### WORK TO COMPLETE
Decide whether each of these statements agrees with the text on daisy-chained JTAG that comes below, answering yes or no and quoting the words that settle it: (a) every chip must have a TRST pin; (b) the protocol is serial; (c) the maximum operating frequency of TCK is set by the fastest chip in the chain.

──────── TEXT PROVIDED

Daisy-chained JTAG (IEEE 1149.1)
The connector pins are:
- TDI (Test Data In)
- TDO (Test Data Out)
- TCK (Test Clock)
- TMS (Test Mode Select)
- TRST (Test Reset) optional.
The TRST pin is an optional active-low reset to the test logic, usually asynchronous, but sometimes synchronous, depending on the chip. If the pin is not available, the test logic can be reset by switching to the reset state synchronously, using TCK and TMS. Note that resetting test logic doesn’t necessarily imply resetting anything else. There are generally some processor-specific JTAG operations which can reset all or part of the chip being debugged.
Since only one data line is available, the protocol is serial. The clock input is at the TCK pin. One bit of data is transferred in from TDI, and out to TDO per TCK rising clock edge. Different instructions can be loaded. Instructions for typical ICs might read the chip ID, sample input pins, drive (or float) output pins, manipulate chip functions, or bypass (pipe TDI to TDO to logically shorten chains of multiple chips).
As with any clocked signal, data presented to TDI must be valid for some chip-specific Setup time before and Hold time after the relevant (here, rising) clock edge. TDO data is valid for some chip-specific time after the falling edge of TCK.
The maximum operating frequency of TCK varies depending on all chips in the chain (the lowest speed must be used), but it is typically 10-100 MHz (100-10 ns per bit). Also TCK frequencies depend on board layout and JTAG adapter capabilities and state. One chip might have a 40 MHz JTAG clock, but only if it is using a 200 MHz clock for non-JTAG operations; and it might need to use a much slower clock when it is in a low power mode. Accordingly, some JTAG adapters have adaptive clocking using an RTCK (Return TCK) signal. Faster TCK frequencies are most useful when JTAG is used to transfer lots of data, such as when storing a program executable into flash memory.

────────────────
──────── DATASET EXTRACT

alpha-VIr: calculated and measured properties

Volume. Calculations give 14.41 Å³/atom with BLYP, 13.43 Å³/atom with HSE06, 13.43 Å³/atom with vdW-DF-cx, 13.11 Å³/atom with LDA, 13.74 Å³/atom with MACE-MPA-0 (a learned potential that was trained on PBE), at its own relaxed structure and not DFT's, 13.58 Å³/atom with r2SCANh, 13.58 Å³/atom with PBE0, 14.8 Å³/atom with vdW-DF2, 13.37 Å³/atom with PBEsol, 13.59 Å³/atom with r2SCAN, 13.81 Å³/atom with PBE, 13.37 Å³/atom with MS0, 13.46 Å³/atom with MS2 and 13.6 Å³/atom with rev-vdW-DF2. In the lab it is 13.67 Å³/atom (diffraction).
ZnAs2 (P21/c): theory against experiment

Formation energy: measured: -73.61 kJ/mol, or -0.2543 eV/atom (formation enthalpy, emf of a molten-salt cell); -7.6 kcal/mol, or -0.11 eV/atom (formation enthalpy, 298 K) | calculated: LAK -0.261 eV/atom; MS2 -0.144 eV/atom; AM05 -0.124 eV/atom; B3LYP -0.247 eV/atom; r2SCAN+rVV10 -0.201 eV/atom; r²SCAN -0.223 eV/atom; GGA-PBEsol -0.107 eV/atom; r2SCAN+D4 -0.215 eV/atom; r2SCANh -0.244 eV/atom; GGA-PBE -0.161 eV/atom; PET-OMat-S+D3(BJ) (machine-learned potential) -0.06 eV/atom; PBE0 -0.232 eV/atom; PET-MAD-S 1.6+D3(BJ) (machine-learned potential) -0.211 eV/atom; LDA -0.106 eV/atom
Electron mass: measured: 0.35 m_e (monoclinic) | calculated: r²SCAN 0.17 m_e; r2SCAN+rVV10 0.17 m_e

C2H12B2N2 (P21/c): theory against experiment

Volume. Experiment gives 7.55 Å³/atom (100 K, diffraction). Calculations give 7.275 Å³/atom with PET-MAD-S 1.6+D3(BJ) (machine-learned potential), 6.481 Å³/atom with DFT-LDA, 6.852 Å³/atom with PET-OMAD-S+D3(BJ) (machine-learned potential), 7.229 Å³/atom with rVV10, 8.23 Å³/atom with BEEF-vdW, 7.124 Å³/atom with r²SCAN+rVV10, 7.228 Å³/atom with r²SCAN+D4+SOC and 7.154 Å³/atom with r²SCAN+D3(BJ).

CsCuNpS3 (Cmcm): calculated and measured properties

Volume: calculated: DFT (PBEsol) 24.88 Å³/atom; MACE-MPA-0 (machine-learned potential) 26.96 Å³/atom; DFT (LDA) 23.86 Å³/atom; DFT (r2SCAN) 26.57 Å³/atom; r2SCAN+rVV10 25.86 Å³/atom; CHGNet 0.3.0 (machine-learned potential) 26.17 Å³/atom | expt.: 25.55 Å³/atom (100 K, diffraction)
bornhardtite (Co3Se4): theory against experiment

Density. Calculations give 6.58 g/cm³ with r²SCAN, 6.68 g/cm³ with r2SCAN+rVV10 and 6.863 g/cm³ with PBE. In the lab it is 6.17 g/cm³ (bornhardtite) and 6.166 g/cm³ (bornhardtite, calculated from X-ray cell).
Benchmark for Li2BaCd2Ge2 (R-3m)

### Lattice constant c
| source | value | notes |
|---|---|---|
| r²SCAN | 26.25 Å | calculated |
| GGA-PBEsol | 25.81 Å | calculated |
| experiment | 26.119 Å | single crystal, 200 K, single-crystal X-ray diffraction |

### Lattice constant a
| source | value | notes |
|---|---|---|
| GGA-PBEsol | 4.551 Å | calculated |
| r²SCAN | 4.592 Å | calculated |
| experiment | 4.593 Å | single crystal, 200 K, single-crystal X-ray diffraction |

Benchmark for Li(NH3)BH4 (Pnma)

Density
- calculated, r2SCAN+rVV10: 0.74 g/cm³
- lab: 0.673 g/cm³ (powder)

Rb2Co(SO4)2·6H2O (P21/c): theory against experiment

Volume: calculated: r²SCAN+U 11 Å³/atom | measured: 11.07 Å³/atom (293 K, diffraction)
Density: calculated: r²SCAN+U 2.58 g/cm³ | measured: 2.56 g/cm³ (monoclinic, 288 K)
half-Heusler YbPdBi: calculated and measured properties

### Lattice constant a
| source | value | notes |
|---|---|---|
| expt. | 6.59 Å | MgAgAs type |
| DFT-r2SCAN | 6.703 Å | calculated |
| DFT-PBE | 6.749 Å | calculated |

────────────────
──────── DATASET EXTRACT

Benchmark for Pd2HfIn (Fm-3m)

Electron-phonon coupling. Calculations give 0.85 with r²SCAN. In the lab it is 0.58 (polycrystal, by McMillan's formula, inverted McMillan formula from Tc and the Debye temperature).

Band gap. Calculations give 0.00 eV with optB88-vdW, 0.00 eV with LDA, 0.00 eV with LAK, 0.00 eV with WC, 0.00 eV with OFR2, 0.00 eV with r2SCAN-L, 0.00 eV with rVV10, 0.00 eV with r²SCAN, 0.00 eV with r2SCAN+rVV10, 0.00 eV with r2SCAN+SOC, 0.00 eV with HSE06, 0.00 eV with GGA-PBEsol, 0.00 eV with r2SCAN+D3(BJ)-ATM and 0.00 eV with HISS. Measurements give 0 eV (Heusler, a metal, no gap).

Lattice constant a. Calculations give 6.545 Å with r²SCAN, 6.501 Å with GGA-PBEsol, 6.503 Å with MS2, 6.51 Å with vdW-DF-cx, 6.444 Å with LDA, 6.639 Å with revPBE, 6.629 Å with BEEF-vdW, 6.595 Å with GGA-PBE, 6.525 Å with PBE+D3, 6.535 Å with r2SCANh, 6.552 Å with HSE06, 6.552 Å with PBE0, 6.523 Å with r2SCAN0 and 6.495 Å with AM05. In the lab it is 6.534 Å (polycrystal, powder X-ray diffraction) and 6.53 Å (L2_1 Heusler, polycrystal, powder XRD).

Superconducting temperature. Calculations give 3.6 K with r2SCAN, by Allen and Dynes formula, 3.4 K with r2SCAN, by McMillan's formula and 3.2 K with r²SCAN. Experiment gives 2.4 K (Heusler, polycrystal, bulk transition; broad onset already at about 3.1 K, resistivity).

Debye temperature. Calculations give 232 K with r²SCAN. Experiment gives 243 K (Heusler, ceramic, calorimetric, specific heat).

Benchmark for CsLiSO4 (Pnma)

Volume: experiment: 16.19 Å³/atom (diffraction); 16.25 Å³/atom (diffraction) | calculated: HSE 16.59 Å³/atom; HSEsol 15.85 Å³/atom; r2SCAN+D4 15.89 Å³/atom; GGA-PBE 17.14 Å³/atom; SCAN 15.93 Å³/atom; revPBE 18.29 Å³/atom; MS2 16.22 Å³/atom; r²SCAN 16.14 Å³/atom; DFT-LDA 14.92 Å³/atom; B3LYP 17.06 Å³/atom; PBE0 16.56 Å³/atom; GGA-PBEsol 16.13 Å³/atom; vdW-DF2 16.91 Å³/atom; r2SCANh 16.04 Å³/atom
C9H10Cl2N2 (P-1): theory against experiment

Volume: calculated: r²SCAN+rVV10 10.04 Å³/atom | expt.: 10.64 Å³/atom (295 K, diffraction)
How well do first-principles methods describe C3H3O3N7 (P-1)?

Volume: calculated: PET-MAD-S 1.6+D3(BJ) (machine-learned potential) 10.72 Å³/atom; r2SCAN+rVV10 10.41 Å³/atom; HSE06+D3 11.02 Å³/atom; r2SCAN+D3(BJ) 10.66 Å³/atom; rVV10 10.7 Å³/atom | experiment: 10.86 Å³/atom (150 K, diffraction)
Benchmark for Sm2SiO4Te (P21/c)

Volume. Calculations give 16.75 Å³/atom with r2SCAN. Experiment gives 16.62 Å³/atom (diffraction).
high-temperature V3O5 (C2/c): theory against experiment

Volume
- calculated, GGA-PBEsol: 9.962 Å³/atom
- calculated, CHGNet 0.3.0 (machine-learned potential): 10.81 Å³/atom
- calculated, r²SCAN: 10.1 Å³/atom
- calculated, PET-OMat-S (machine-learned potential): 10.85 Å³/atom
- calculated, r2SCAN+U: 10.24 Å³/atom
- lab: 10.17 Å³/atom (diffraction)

────────────────

### WRITTEN ANSWER
(a) No: "The TRST pin is an optional active-low reset to the test logic".
(b) Yes: "Since only one data line is available, the protocol is serial."
(c) No: "The maximum operating frequency of TCK varies depending on all chips in the chain (the lowest speed must be used)".